OK, uncertain about this one, vacation, or holiday, as we call them over here. So, I haven't had one for a couple of years, which I could blame entirely on the economy, the 3rd dip of the global crisis, blah, blah, blah, but, in truth, whilst it is true I am broke, this smacks more of circumstantial mayhem in the life of Retro than the bankers and sub-prime. So I can't and won't wax wistfully over my last bijou jaunt, seeking more, as is my wont, to educate and advance. (I should insert an ironic smiley here, but I am uncertain if they are still currency amongst the cerebrality here....) And all this over a song I don't even like.

Don't even like? Jeez, I'd go way further, I hate it, and always did, have and will. It is a travesty of a din, with screechy and shrill vocals and a plodalong dirgy beat, appealing only to the ill and the old. Yet it did very well in the UK charts way back when, as if they were ever an arbiter of taste. So why here? Well, nominally it is a holiday, theme ticked etc, and, topical or what, in line with the economy, not only is/was it a "stay"cation, but began and ended on the same day.

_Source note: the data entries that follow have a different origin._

DFT-HSE06 gives wurtzite GaN with 8.33% Yb on the cation sublattice (stress-free, one quasi-random Ga44Yb4N48 cell, single domain) (remark: the same calculation in r2SCAN+rVV10 missed its lab check) a piezoelectric constant d33 of 4.4 pm/V, a piezoelectric constant d31 of -2.0 pm/V, a piezoelectric constant d15 of -3.1 pm/V and a piezoelectric constant d33,f of a clamped film (along c) of 3.13 pm/V.
non-spin-polarized r2SCAN+rVV10//rev-vdW-DF2 in VASP predicts that the reaction C2* → 2 C* on CoAl(110) (remark: the same calculation in rev-vdW-DF2 missed its lab check; these minima needn't be the lowest) has a forward barrier from the local minimum just before the transition state of 0.769 eV and a reverse barrier from the local minimum just after the transition state of 0.556 eV.
r2SCAN-D4//ωB97X-D3(BJ) predicts that gaseous Ta(O)H (name: hydridooxotantalum) (remark: not checked against measurements; a ground state's spin is unsure) has a vertical ionization energy of 7.95 eV, an adiabatic ionization energy of 7.84 eV, a vertical electron affinity of 1.15 eV and an adiabatic electron affinity of 1.19 eV.
r2SCAN on PBEsol geometries predicts that W on Cu's site at the 1/2⟨110⟩ edge dislocation in Cu (space group Fm-3m) (Burgers vector 1/2⟨110⟩, line along ⟨112⟩, glide plane (111), one defect per 8.7 Å of line) (remark: this method missed its lab check) has a binding energy to the dislocation (positive if they attract) of 0.18 eV.
r2SCAN ΔSCF on r2SCAN+rVV10 geometries gives a C atom (in C3H9Si; bonded to 3 H and Si; one of 3 alike) of reacted SiHMe3 (split into C3H9Si (on O) and H (on O)) on Ir(111)-(2×2) with 0.25 ML of O in fcc sites (coverage 0.98 per nm²) (remark: its lab check passed, but had no case like this; other products may be lower) a core-level C 1s binding energy (from the Fermi level, calibrated to one measured line) of 283.51 eV.
HISS + transition-state theory with a kT/h prefactor gives a regular Si-O bond near the interface of SiO2 on Si0.5Ge0.5(001) strained to Si (0.6 Å into the Si0.5Ge0.5 from interface 1, total charge 0, reaction: Si-O + H2 → Si-H + H-O) (remark: one path at one site in one model; not checked against measurements) a log10 of the zero-point-corrected reverse rate per second (at 125 °C) of 3.9 and a log10 of the zero-point-corrected reverse rate per second (at 400 °C) of 7.8.
RPBE//rev-vdW-DF2 gives the reaction SiI* + H* → HI* + Si* on Si-terminated ZrSi2(021) (axes c < a < b) (remark: not checked against measurements) a reaction energy (each species adsorbed separately) of 1.57 eV.
DFT-r2SCAN predicts that the 12 non-hydroxyl O atoms (those within 4 Å of the defect) at interstitial H (charge +1; as a hydroxyl; nearest metals In at 2.5 Å, In at 2.7 Å, Zn at 2.7 Å, In at 2.9 Å and In at 3.1 Å) in amorphous indium gallium zinc oxide with an atomic ratio of In:Ga:Zn = 10:1:1 (remark: not checked against measurements; a learned potential made the glass; without the cell's charged background, about 0.2 eV higher per unit of positive charge) has a mean initial-state O 1s binding-energy shift (relative to the same atoms without the defect) of 0.15 eV.
r2SCAN ΔSCF predicts that Mg on Al's site next to a vacancy of O in α-Al2O3 (space group R-3c) (charge -1, atom: Al with 5 O at 1.88 to 2.08 Å, 1.7 Å from the defect) (remark: such values missed their lab check, which had only other elements) has a core-level Al 2p binding-energy shift (relative to the perfect crystal) of -1.11 eV, an initial-state part of the Al 2p shift (relative to the perfect crystal) of -0.51 eV and a final-state (screening) part of the Al 2p shift (relative to the perfect crystal) of -0.60 eV.
DFT-HSE06 gives interstitial N in zinc-blende GaAs (space group F-43m) (in the lowest form on its migration path) (remark: the same calculation in r2SCAN missed its lab check) a relaxation volume (charge 0) of 11.0 Å³.
r2SCAN+rVV10//rev-vdW-DF2 predicts that CH3CCH adsorbate on NiSi2(111), Si-terminated (remark: the same calculation in rev-vdW-DF2 missed its lab check) has an adsorption energy (negative if bound) of -2.00 eV and a formation energy (against CH4(g) and H2(g)) of 3.30 eV.
r2SCAN on r2SCAN+rVV10 geometries predicts that a surface Si atom (bonded to 3 Co and 3 Si, and to N of the adsorbate; 0.1 Å below the adsorbate-free surface's top heavy atom) beside intact adsorbed MeNH2 on pristine CoSi2(111) terminated by a complete Si–Co–Si triple layer (coverage 0.91 per nm²) has a Bader charge of Si (ground state) of 0.88 e and a Bader charge of Si (with the core hole, counting its charge) of 0.01 e.
DFT (LDA) gives Dy-substituted polar orthorhombic Hf0.5Zr0.5O2 with Dy on 6.25% of cation sites and 1.56% of the O sites vacant to compensate it (stress-free, one quasi-random Hf15Zr15Dy2O63 cell, single domain, axis 1 the long one and 3 along the polarization as counted from fluorite) (remark: not checked against measurements) an elastic constant C11 of 394 GPa, an elastic constant C22 of 388 GPa, an elastic constant C33 of 377 GPa, an elastic constant C23 of 133 GPa, an elastic constant C13 of 133 GPa and an elastic constant C12 of 166 GPa.
HSE06-D3//r2SCAN+rVV10 predicts that 3-hexyne adsorbed on Si(100)-(2×1), with one OH and one H on each dimer, and every OH on the same side of the row (coverage 0.85 per nm², intact) (remark: not checked against measurements; at best metastable, as a reacted form is lower in r2SCAN+rVV10) has an adsorption energy (negative if bound) of -0.67 eV.
ωB97X-D3(BJ) gives the gas-phase ligand exchange TiCpCl3 + Si2H6 → TiHCpCl2 + SiH3SiH2Cl a reaction entropy at 298 K and 1 bar of 7.1 J/(mol K) and a zero-point contribution to the reaction enthalpy of -0.2 kJ/mol.
B2GP-PLYP-D3(BJ)//ωB97X-D3(BJ) gives the gas-phase electron-impact dissociative ionization e + TiCl2(NH2) → TiCl(NH2)⁺ + Cl + 2e (remark: not checked against measurements) a thermochemical threshold energy at 0 K of 12.00 eV.
r2SCAN+rVV10 predicts that NaCl-type Al0.75Sc0.25N with zinc substituting for 2.08% of the cations and oxygen for 2.08% of the anions (stress-free, one quasi-random Al35Sc12ZnN47O cell) has a volume per cation site of 18.19 Å³.
r2SCAN+rVV10 gives a free-standing (011) film of 8 cation layers cut from polar orthorhombic (Pca21) Hf0.5Zr0.5O2 (polar axis c, Hf and Zr in alternate planes, with 2 × (O replaced by 2 F) on each face per 37 Å² cell) (remark: not checked against measurements; the k-mesh can miss a band edge) an ionisation energy (polarization's positive face) of 8.19 eV, an ionisation energy (polarization's negative face) of 9.86 eV, an electron affinity (polarization's positive face) of 4.81 eV, an electron affinity (polarization's negative face) of 6.47 eV and a calculated band gap (counting any surface states) of 3.39 eV.
LC-ωPBE-D3(BJ)/SMD//B3LYP-D4 with no outer waters predicts that the aqueous conversion of [Cu(HO2)2(H2O)3] (square pyramidal, doublet, ligand bound by 2 O, protonated at O ×2) to [Cu(HO2)2(H2O)4] (octahedral, doublet, ligand bound by 2 O, protonated at O ×2) (balanced by liquid water; ligand, in any protonation state: peroxide) (remark: not checked against measurements) has a standard Gibbs energy change at 25 °C of 16.6 kJ/mol.
PBEsol + non-self-consistent spin-orbit coupling on rescaled r2SCAN geometries predicts that an isolated [100] wire in vacuum, 0.8 nm in diameter, of molybdenum silicide (MoSi2) (space group I4/mmm, No. 139) (12 atoms per repeat, as Mo4Si8) has a density of states at the Fermi level of 0.739 states/(eV atom).
ωB97M-V//ωB97X-D3(BJ) gives the dissociation of an isolated ReF4 molecule into ReF3 and F⁻ upon capture of a free electron (remark: not checked against measurements) a thermochemical threshold energy at 0 K of 1.23 eV.
r2SCAN+rVV10//rev-vdW-DF2 predicts that the reaction cyclo[CH2CH2CHCHCH]* → CpH* + H* on Ni/Si-terminated NiSi(111) (remark: the same calculation in rev-vdW-DF2 missed its lab check) has an activation barrier from the adsorbed reactant of 1.33 eV.
ωB97M(2)//PBE0-D3(BJ) predicts that the gas-phase reaction cyclo[CH2CH2CH2CH2CH2] → cyclo[CH2CH2CH2CH2CH] + H has a reaction enthalpy at 298 K of 403.4 kJ/mol.
rev-vdW-DF2 predicts that the H-transfer step from adsorbed MoHO2Br to the Mo(110) surface, MoHO2Br* → MoO2Br* + H* has a Mo-H distance in the transition state (breaking bond) of 2.96 Å, a magnitude of the transition state's imaginary frequency (rigid slab) of 681 cm-1, a net Bader charge on the adsorbate in the transition state of -2.32 e and a zero-point correction to the forward barrier of -0.05 eV.
ωB97M-V//ωB97X-D3(BJ) gives the gas-phase dissociative ionization e⁻ + Ge2 → Ge⁺ + Ge + 2 e⁻ (parent molecule: digermanium) (remark: not checked against measurements; an atom's spin-orbit lowering may be too small) a thermochemical threshold energy at 0 K of 10.25 eV.
r2SCAN+rVV10 predicts that the reaction O-H* + Ru(EtCp)2 → O-Ru(EtCp)* + EtCpH (Ru(EtCp)2 = bis(ethylcyclopentadienyl)ruthenium) at a full inhibitor layer of butyltrihydroxysilane (bound by Si(nBu)(OH)3 → SiC4H11O3* + H*; 2.8 per nm²), less one molecule per cell, on methylated amorphous SiO2 with 2.8 × 10¹⁴ Si-CH3/cm² and 1.4 × 10¹⁴ OH/cm² (SiOCH model) (1.45 nm² cell) (remark: one patch of a glass that a learned potential made; the slab may have a lower form) has a reacting H-C distance at the transition state of 1.46 Å, a reacting Ru-O distance at the transition state of 2.21 Å, a reacting O-H distance at the transition state of 1.21 Å, a reacting Ru-C distance at the transition state (shortest of 5) of 2.35 Å and a reacting Ru-C distance at the transition state (longest of 5) of 3.65 Å.
DFT-HSE06 predicts that a H atom occupying an As lattice site in indium aluminum arsenide (In3AlAs4) (space group P-43m, No. 215) (an ordered alloy) (remark: spin-orbit coupling matters here, and is left out) has a transition level above valence band (+2/0) of 0.49 eV and a transition level below conduction band (+2/0) of 0.55 eV.
RPBE-D3//r2SCAN+rVV10 gives iPrOH adsorbed on chlorinated monoclinic HfO2(-111), with 2.3 terminal Cl and 6.9 bridging Cl per nm² (coverage 0.76 per nm², intact) (remark: not checked against measurements) an adsorption energy (negative if bound) of -0.38 eV.
DFT-PBEsol predicts that intergranular self-diffusion of titanium along the (10-11)[1-210] symmetrical tilt boundary in its hcp phase (remark: the same calculation in r2SCAN missed its lab check) has a migration barrier of the Ti vacancy (along [1-210]) of 0.29 eV, a migration barrier of the Ti self-interstitial (along [1-210]) of 0.22 eV and a migration barrier of the Ti self-interstitial (along [10-1-2]) of 0.66 eV.
harmonic transition-state theory on rev-vdW-DF2 predicts that scission of SiHCl* into SiCl* and H* on Si-terminated MnP-type RhSi(011) (cell axes ordered b < a < c) (remark: this method missed its lab check on barriers) has a log10 of the forward rate constant in s⁻¹ (200 °C) of 8.4, a log10 of the forward rate constant in s⁻¹ (300 °C) of 9.2, a log10 of the forward rate constant in s⁻¹ (400 °C) of 9.8 and a log10 of the backward rate constant in s⁻¹ (300 °C, per site at unit coverages) of 9.6.
DFT-PBEsol predicts that ZnO (wurtzite), Li content 8.33% and Ga content 8.33% of cation sites (stress-free, one quasi-random Zn40Li4Ga4O48 cell) (remark: not checked against measurements) has an electromechanical coupling kt² of 7.4 %.
r2SCAN+rVV10 gives a free-standing (101) slab of polar orthorhombic (Pca21) ZrO2 with 12 cation layers (polar axis c, 1×2 cell, with 1 × (O²⁻ added on the positive face and O²⁻ taken off on the negative face) per 74 Å² cell) (remark: the same calculation in HSE06 missed its lab check; the k-mesh can miss a band edge) an ionisation energy (from the bulk band edge, polarization's positive face) of 6.91 eV and an ionisation energy (from the bulk band edge, polarization's negative face) of 6.32 eV.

How very 2013!! But....

My real purpose here is to show how these apparent no-hopers went on to become much admired practitioners of a credible 21st century political folk fusion, world famous in, well, nowhere really, yet big if not huge in my mind. Even if they have never had a pay cheque quite as large as the song I ask you to dip in to. (Please, worry not if you can't finish, it's the other songs I want you to really explore.)

Fiddler's Dram. Even the name is awful, but from their saccharine remains sprung The Oyster Band, later abbreviated to Oysterband. Go back to the video clip, if you dare, and reappraise the nodding guitarist with the large hair and the fresh faced pre-teen on fiddle. Look ahead to this 2nd clip from last year, and see if you can spot them. And compare and contrast this masterclass in interpretation of ye olde english folke canon with the earlier. OK, to be fair, a lot of the gravitas is gratis Ms. June Tabor, doyenne of the english folksong tradition, who has twice guested on Oysterband recordings, albeit 2 decades apart. But, in the myriad years since "Bangor", it is as if everything they have ever done since has been to make up for it. Do yourselves a favour, search 'em out. And here's a fast one, perhaps truer to the tradition, from a relatively early compilation.

And what of the singer from the first clip? Well, dear reader, even she redeemed herself, going on to become a respected singer in ex-Fairport Convention bassist, Ashley Hutchings', ever evolving Albion Band. I tried to find a decent clip but I'm afraid I couldn't. Still too shrill for my ears.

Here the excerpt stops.